The award is international, given to beaches all over the world, and Greece comes in with 624 beaches that made the 2026 list, second only to Spain.

Admittedly, it’s quite a long list to read, so we’vee read it for you and edited it down to the beaches worth visiting which also pair well with stays that sit on or close to them.

What does the flag flag actually mean? It is given only to beaches that meet a particular standard: water clean enough to pass a laboratory, lifeguards through the season, proper facilities, safe and gentle access to the sea.
It lasts a single year, so the whole thing has to be earned again every summer.

We have started in Athens, where most trips to Greece begin, and worked outward from there.

Blue Flag Beaches Greece

The Athens Riviera

Athens has its fair share of gorgeous beaches, and quite a large selection to choose from: 

Four Seasons Astir
Four Seasons Astir, Athens Riviera

Vouliagmeni

Astir Beach Club is the benchmark, a crescent of fine sand on a pine-covered cape, the water deep and calm. 

Four Seasons Astir Palace, with its own private beach section, separate from Astir Beach Club, opens straight onto it, twenty-five minutes from the Acropolis and a world away from it.

Cape Sounio
Cape Sounio, Athens Riviera

Sounio

Further south the flag flies at Cape Sounio, where you swim below the the Temple of Poseidon as the light turns to gold. No flag could certify a view like that; the water, at least, it can vouch for.

The Peloponnese

The mainland keeps its finest coast in the far southwest, where the olive groves of Messinia run almost into the sea. 

Voidokoilia, Peloponnese

Navarino

At Navarino, a single beach of golden sand stretches more than a kilometre along the dunes and turns deep amber as the sun drops into the water. Loggerheads still haul themselves ashore to nest. 

This is the flagged beach W Costa Navarino and Mandarin Oriental share, with nothing behind it but sand, grass and sky.

A short ride away lies Voidokilia, a flawless omega of pale sand wrapped around a still lagoon, written into the Odyssey and left, quite deliberately, without a single sunbed. The flag is for the run beach. The legend is for the wild one. 

The Sporades

Elivi, Skiathos

Skiathos Island keeps nearly all its flags on one green peninsula at the southwestern tip, which feels a little like cheating.

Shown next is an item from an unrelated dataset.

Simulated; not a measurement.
{"material": "amorphous SiO₂/largely crystalline HfO₂ with an oxide layer of 75% Gd and 25% Ca", "family": "dipole layers between amorphous silica and largely crystalline hafnia", "design": {"dopant": "Gd", "codopant": "Ca", "share": 25}, "added_cations_1e14_per_cm2": {"Ca": 1.81, "Gd": 5.44}, "method": "Learned potentials made this structure. NEP89 quenched the two films, and PET-MAD relaxed them, and then, with every mass set to 25 u, melted the middle of the stack at 5000 K, held it at 3200 K for 4.5 ps, cooled it to 1400 K in 9 ps and then to 100 K, and relaxed it. r²SCAN in VASP at 420 eV (PAW, Γ point, dipole correction) then relaxed it for up to 12 steps, towards 0.12 eV/Å. Atoms tagged 0 stayed where the potentials put them, and those tagged 2 moved as one body. A threshold shift is the vacuum step of a blank, which is the same stack with a layer of HfO₂, less this stack's. The learned potential is poor for open 4f shells, so it melted Y in place of Gd, and only the DFT relaxation tells the two apart. There Gd is trivalent, with its 4f electrons held in the core, so their levels are left out of the gap. Our DFT code has no PAW file of Eu, Gd or Yb with 4f in the core, so VASP calculated these cells. The undoped ones are our DFT code's.", "check_against_measurements": "This method missed its check: for six elements, differences between mean shifts were 0.32 V off, where 0.25 was allowed and predicting no change gives 0.44. That supports a large change's direction, and not its size. The other quantities are unchecked. No measured shift was compared for Ca. Measured with Gd alone, in other stacks: about −0.35 V from a cap of unknown dose, though +0.11 V without the gate's silicon overlayer (Caraveo-Frescas et al., Applied Physics Letters, 2012).", "limits": "There is no silicon channel, gate metal or fixed charge, and the layer was put at the interface by hand. The potentials have no explicit long-range electrostatics. PET-MAD's energies favour large dipoles more than r²SCAN's do, so it probably exaggerates differences between layers. The slab's free faces can set its gap. The melt's height is fixed by an assumed volume for each oxide, which the added thickness mostly repeats.", "note": "This is one small glass. Its step scatters from glass to glass by 0.6 to 1.2 V, depending on the layer, so only the mean of many is a prediction. A state's shares are of its weight inside VASP's PAW spheres, and another division would give other shares.", "zero_of_the_shifts": "The blank only adds HfO₂ to HfO₂, which should shift nothing, yet its vacuum step lies 0.26 ± 0.05 V from that of the stack with no layer, for an unknown cause. So the zero of these shifts is unsure by about that much, and those from the blank were mostly more negative than the measured ones.", "threshold_shift_of_all_cells_V": {"mean": -0.67, "standard_error": 0.079, "cells": 127, "mean_from_the_stack_with_no_layer": -0.409}, "r2SCAN": {"vacuum_step_hafnia_less_silica_eV": 1.557, "slab_gap_eV": 2.384, "highest_filled_state_shares": {"O": 0.9, "Si": 0.0, "Hf": 0.1, "Ca": 0.0, "Gd": 0.0}, "lowest_empty_state_shares": {"O": 0.45, "Si": 0.53, "Hf": 0.0, "Ca": 0.0, "Gd": 0.02}, "threshold_shift_V": -2.823, "largest_force_left_eV_per_angstrom": 0.063, "dopants": {"Ca": {"effective_coordination_number": 5.35, "oxygen_bond_angstrom": 2.397, "share_of_its_oxygens_on_Si": 0.58, "share_of_its_oxygens_on_Hf": 0.58}, "Gd": {"effective_coordination_number": 5.4, "oxygen_bond_angstrom": 2.308, "share_of_its_oxygens_on_Si": 0.71, "share_of_its_oxygens_on_Hf": 0.43}}, "Si_O_Si_bridges": 39, "oxygens_on_one_Si": 18, "O_O_bonds": 0}, "structure_from_the_learned_potentials": {"cell_angstrom": [10.5, 10.5, 29.0], "elements": "O O Si O O O O O O Si Si O Si Si Si O O O Si O O O Si O O O Si Si O O Si O O O Si O Si O O Si O O O O O Si O Si O Si Si O O Si Si Si O O O O O Si O O O O Si Si O O O O Hf O O Hf Hf O O Hf O O O Hf O O O O O O O O O Hf O O O Hf Hf O O Hf O Hf O O Hf O Hf O Hf O O O Hf O Hf Hf O O O O O Hf Hf O Hf Hf Hf Hf O O O O O O Hf O O O O Hf O O Ca Gd O O O O O Gd O O O Gd Ca O O Gd Gd O Gd", "tags": "0111101110000010111110111110000101101110001000100110001101101110110101012112212111112221121122221122211112222121211112222211211211111122112222221111111111111111111", "positions_angstrom": [[4.499, 5.243, 8.088], [2.106, 3.064, 9.794], [6.265, 4.385, 11.645], [4.989, 0.795, 12.536], [3.636, 6.771, 10.109], [5.368, 9.921, 7.917], [3.745, 9.947, 17.902], [6.567, 2.792, 11.602], [8.429, 7.741, 10.147], [0.792, 3.009, 8.738], [7.914, 2.068, 6.464], [8.447, 5.785, 8.597], [2.76, 0.124, 5.724], [0.438, 2.083, 5.953], [7.518, 6.458, 9.787], [2.792, 8.955, 5.31], [1.206, 7.541, 9.603], [7.242, 0.209, 11.66], [8.929, 8.176, 11.669], [5.128, 7.188, 16.568], [7.82, 7.739, 12.737], [0.823, 3.657, 5.569], [2.58, 7.979, 10.276], [5.698, 1.074, 9.883], [9.174, 1.854, 12.09], [9.685, 4.562, 12.012], [2.315, 3.487, 11.414], [3.788, 9.513, 8.111], [1.086, 4.467, 8.019], [6.609, 2.054, 5.459], [2.963, 7.455, 6.141], [6.062, 6.871, 9.311], [4.731, 3.863, 5.833], [6.094, 4.841, 13.155], [4.778, 5.873, 9.522], [4.02, 1.155, 5.305], [2.356, 6.337, 12.737], [0.389, 0.408, 14.902], [9.534, 9.69, 11.761], [8.201, 5.135, 7.14], [9.337, 1.757, 5.711], [6.716, 5.608, 6.571], [1.034, 2.722, 12.071], [8.079, 3.522, 7.168], [2.84, 0.066, 7.343], [6.01, 0.874, 8.333], [7.451, 5.322, 10.924], [5.057, 2.26, 5.991], [9.622, 5.495, 6.37], [10.044, 3.084, 11.557], [6.056, 1.271, 11.437], [3.342, 8.028, 7.618], [1.396, 0.926, 5.263], [5.08, 5.308, 6.558], [4.3, 0.185, 13.868], [9.605, 9.932, 14.977], [7.493, 1.018, 7.654], [3.588, 3.231, 12.3], [2.425, 7.864, 11.964], [1.676, 6.366, 6.158], [5.065, 4.693, 10.57], [6.755, 7.456, 16.395], [10.064, 3.159, 9.829], [4.261, 6.503, 5.76], [3.3, 9.352, 9.701], [8.921, 9.836, 16.39], [0.707, 5.04, 6.507], [8.638, 0.381, 12.409], [0.707, 1.94, 7.535], [1.921, 5.184, 11.551], [5.08, 1.998, 7.604], [2.761, 0.557, 13.88], [9.083, 4.659, 22.198], [5.52, 0.13, 20.129], [9.1, 10.141, 20.099], [3.831, 2.072, 23.303], [7.331, 2.073, 23.305], [3.915, 2.401, 18.311], [5.58, 6.021, 23.678], [1.858, 8.931, 18.194], [2.135, 10.057, 19.998], [7.298, 4.835, 17.898], [9.049, 7.458, 19.773], [9.082, 8.952, 18.368], [0.327, 8.795, 21.922], [9.084, 3.217, 23.727], [3.831, 8.795, 21.919], [3.725, 4.997, 18.008], [0.818, 2.245, 17.734], [3.835, 6.073, 21.72], [8.441, 0.139, 14.002], [2.464, 8.455, 16.153], [7.325, 8.794, 21.92], [9.076, 9.907, 22.205], [7.329, 6.075, 21.72], [9.077, 0.773, 23.677], [0.704, 4.95, 17.975], [0.26, 6.149, 19.516], [5.579, 9.911, 22.208], [7.336, 3.544, 21.912], [2.08, 3.214, 23.721], [0.24, 1.189, 19.562], [6.537, 2.066, 18.152], [5.444, 3.745, 18.059], [9.131, 5.0, 20.078], [0.332, 6.075, 21.718], [5.584, 4.661, 22.196], [5.58, 0.776, 23.684], [0.328, 7.318, 23.308], [9.056, 2.148, 19.555], [3.83, 7.319, 23.308], [4.251, 9.01, 14.051], [9.075, 8.463, 23.732], [5.581, 4.642, 19.971], [7.785, 4.33, 16.054], [2.074, 4.908, 20.125], [7.442, 6.197, 19.532], [0.33, 2.072, 23.302], [2.079, 6.019, 23.674], [3.834, 3.543, 21.91], [2.079, 0.772, 23.675], [0.327, 0.824, 21.718], [7.691, 7.432, 17.698], [7.424, 0.983, 19.638], [7.326, 7.319, 23.309], [10.172, 7.174, 11.877], [2.153, 3.584, 18.526], [2.079, 9.906, 22.203], [4.449, 9.082, 16.211], [3.982, 6.226, 19.643], [2.355, 7.373, 19.322], [7.385, 10.116, 18.215], [9.673, 4.775, 15.332], [0.284, 10.166, 18.194], [3.837, 0.824, 21.721], [2.079, 8.462, 23.731], [3.721, 0.801, 19.578], [2.027, 2.162, 19.983], [7.327, 0.825, 21.721], [0.332, 3.544, 21.908], [5.576, 8.466, 23.737], [2.083, 4.658, 22.196], [9.08, 6.021, 23.676], [5.582, 3.219, 23.723], [5.789, 7.129, 13.602], [1.754, 9.15, 14.097], [1.277, 6.553, 13.919], [0.258, 7.617, 17.871], [5.047, 0.561, 15.291], [7.375, 6.389, 15.29], [6.525, 8.947, 15.744], [0.327, 2.645, 15.706], [10.102, 8.486, 14.455], [3.732, 5.969, 13.468], [8.478, 2.472, 15.937], [0.049, 5.888, 10.229], [1.547, 5.993, 16.206], [5.757, 3.808, 15.959], [2.233, 3.85, 15.514], [7.133, 0.733, 16.337], [4.087, 3.912, 14.344], [5.656, 7.207, 19.578], [9.461, 6.36, 13.847]]}, "structure_after_r2SCAN": {"cell_angstrom": [10.5, 10.5, 29.0], "elements": "O O Si O O O O O O Si Si O Si Si Si O O O Si O O O Si O O O Si Si O O Si O O O Si O Si O O Si O O O O O Si O Si O Si Si O O Si Si Si O O O O O Si O O O O Si Si O O O O Hf O O Hf Hf O O Hf O O O Hf O O O O O O O O O Hf O O O Hf Hf O O Hf O Hf O O Hf O Hf O Hf O O O Hf O Hf Hf O O O O O Hf Hf O Hf Hf Hf Hf O O O O O O Hf O O O O Hf O O Ca Gd O O O O O Gd O O O Gd Ca O O Gd Gd O Gd", "tags": "0111101110000010111110111110000101101110001000100110001101101110110101012112212111112221121122221122211112222121211112222211211211111122112222221111111111111111111", "positions_angstrom": [[4.499, 5.243, 8.088], [2.136, 3.009, 9.723], [6.422, 4.448, 11.58], [5.289, 0.95, 12.628], [3.712, 6.812, 10.08], [5.368, 9.921, 7.917], [3.914, 9.81, 17.77], [6.77, 2.873, 11.406], [8.473, 7.881, 10.009], [0.792, 3.009, 8.738], [7.914, 2.068, 6.464], [8.447, 5.785, 8.597], [2.76, 0.124, 5.724], [0.438, 2.083, 5.953], [7.563, 6.584, 9.742], [2.792, 8.955, 5.31], [1.268, 7.511, 9.487], [7.412, 0.3, 11.444], [9.004, 8.25, 11.548], [5.26, 7.098, 16.402], [7.859, 7.84, 12.579], [0.823, 3.657, 5.569], [2.601, 7.971, 10.222], [5.67, 1.095, 9.874], [9.279, 1.885, 12.162], [9.75, 4.572, 11.996], [2.408, 3.462, 11.326], [3.788, 9.513, 8.111], [1.086, 4.467, 8.019], [6.609, 2.054, 5.459], [2.963, 7.455, 6.141], [6.104, 6.935, 9.22], [4.731, 3.863, 5.833], [6.255, 4.83, 13.102], [4.846, 5.919, 9.492], [4.02, 1.155, 5.305], [2.435, 6.287, 12.632], [0.47, 0.35, 14.668], [9.666, 9.743, 11.64], [8.201, 5.135, 7.14], [9.337, 1.757, 5.711], [6.716, 5.608, 6.571], [1.13, 2.738, 12.032], [8.079, 3.522, 7.168], [2.84, 0.066, 7.343], [6.01, 0.874, 8.333], [7.56, 5.482, 10.914], [5.057, 2.26, 5.991], [9.622, 5.495, 6.37], [10.124, 3.093, 11.576], [6.202, 1.36, 11.376], [3.342, 8.028, 7.618], [1.396, 0.926, 5.263], [5.08, 5.308, 6.558], [4.451, 0.202, 13.813], [9.7, 9.862, 14.817], [7.493, 1.018, 7.654], [3.723, 3.205, 12.132], [2.435, 7.839, 11.885], [1.676, 6.366, 6.158], [5.215, 4.76, 10.521], [6.89, 7.376, 16.26], [10.09, 3.162, 9.838], [4.261, 6.503, 5.76], [3.301, 9.37, 9.686], [9.09, 9.745, 16.254], [0.707, 5.04, 6.507], [8.741, 0.391, 12.328], [0.707, 1.94, 7.535], [2.006, 5.153, 11.42], [5.08, 1.998, 7.604], [2.918, 0.593, 13.719], [9.277, 4.519, 22.023], [5.716, 0.003, 19.956], [9.298, 9.996, 19.934], [4.026, 1.932, 23.128], [7.526, 1.933, 23.13], [4.131, 2.257, 18.192], [5.775, 5.882, 23.504], [2.04, 8.793, 18.059], [2.312, 9.916, 19.834], [7.463, 4.738, 17.745], [9.234, 7.32, 19.593], [9.26, 8.828, 18.211], [0.522, 8.656, 21.747], [9.278, 3.077, 23.552], [4.025, 8.655, 21.744], [3.929, 4.832, 17.862], [1.061, 2.079, 17.568], [4.03, 5.933, 21.545], [8.482, 0.052, 13.886], [2.605, 8.404, 15.98], [7.52, 8.654, 21.746], [9.27, 9.768, 22.03], [7.524, 5.935, 21.545], [9.271, 0.633, 23.503], [0.877, 4.768, 17.853], [0.427, 5.984, 19.369], [5.773, 9.771, 22.033], [7.53, 3.405, 21.737], [2.275, 3.074, 23.546], [0.448, 1.026, 19.403], [6.75, 1.967, 18.048], [5.635, 3.617, 17.944], [9.309, 4.868, 19.905], [0.526, 5.936, 21.544], [5.778, 4.521, 22.022], [5.774, 0.636, 23.509], [0.522, 7.178, 23.133], [9.28, 1.983, 19.352], [4.024, 7.179, 23.133], [4.394, 9.026, 13.894], [9.27, 8.323, 23.558], [5.77, 4.501, 19.821], [7.93, 4.258, 15.914], [2.274, 4.77, 19.959], [7.627, 6.082, 19.389], [0.524, 1.932, 23.127], [2.274, 5.879, 23.5], [4.028, 3.403, 21.735], [2.274, 0.633, 23.5], [0.522, 0.684, 21.544], [7.853, 7.335, 17.536], [7.634, 0.847, 19.498], [7.52, 7.179, 23.134], [10.207, 7.198, 11.725], [2.359, 3.432, 18.392], [2.274, 9.766, 22.028], [4.58, 8.993, 16.083], [4.167, 6.071, 19.487], [2.577, 7.226, 19.126], [7.571, 9.993, 18.076], [9.818, 4.768, 15.259], [0.473, 10.012, 18.022], [4.032, 0.684, 21.546], [2.274, 8.322, 23.556], [3.915, 0.658, 19.435], [2.222, 2.013, 19.825], [7.521, 0.685, 21.547], [0.526, 3.404, 21.733], [5.771, 8.326, 23.562], [2.278, 4.518, 22.022], [9.274, 5.881, 23.502], [5.776, 3.079, 23.548], [5.885, 7.152, 13.519], [1.88, 9.143, 13.946], [1.331, 6.448, 13.778], [0.45, 7.465, 17.722], [5.124, 0.49, 15.279], [7.496, 6.313, 15.139], [6.656, 8.856, 15.582], [0.475, 2.565, 15.579], [10.198, 8.433, 14.263], [3.842, 5.953, 13.305], [8.634, 2.42, 15.746], [0.076, 5.852, 10.147], [1.521, 5.919, 16.084], [5.934, 3.669, 15.832], [2.367, 3.817, 15.355], [7.274, 0.678, 16.226], [4.227, 3.859, 14.267], [5.837, 7.051, 19.399], [9.499, 6.312, 13.719]]}, "run_times": ["melt and quench of 2 cells with the learned potential PET-MAD, 64 runs (163 atoms): 2,271 to 5,568 s each on 4 vCPUs (AMD EPYC, Intel Xeon).", "r²SCAN relaxation in VASP, 127 runs (163 atoms): 936 to 10,244 s each on 16 vCPUs (AMD EPYC, Intel Xeon).", "HSE06 single point in VASP, 4 runs (163 atoms): 1,462 to 2,427 s each on 16 vCPUs (AMD EPYC, Intel Xeon)."]}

Koukounaries is the headline, a long curve of sand the colour of pale honey, dense pines behind it and a freshwater lake where a black swan patrols the reeds. 

Round the point, Ambelakia and the two Banana beaches are softer and emptier, the sand butter-fine, the water going from glass to deep turquoise in a few unhurried steps.

Three of them fly the flag and all of them belong to Elivi Hotel, which sprawls across the whole headland. The only real decision left is which beach to be idle on. 

Crete

Crete has more Blue Flags than any region in Greece, and the best of them hide in plain sight, gathered around a single bay.

Mirabello Minos Beach Art
Mirabello Bay, Minos Beach Art, Elounda

Elounda

Mirabello curls so far behind the Spinalonga peninsula that the sea inside it more or less forgets to move. The beach at Elounda is fine pale sand softening into small smooth pebbles, the water a flat light blue, the old fortress island of Spinalonga sitting low on the horizon with all its history intact.

This is the water Minos Beach and Minos Palace have looked over for decades, with Domes of Elounda just along the coast on its own flagged stretch at Driros.

Chania

On the west side of the island, the flags keep coming: the long open sand below Domes Zeen, and the wide shallow bay below Domes Noruz, where at golden hour you can wade halfway to the horizon and still be standing.

Halkidiki

Kassandra, Halkidiki

Halkidiki flies more flags than any prefecture in the country, a fact the rest of Greece tends not to dwell on.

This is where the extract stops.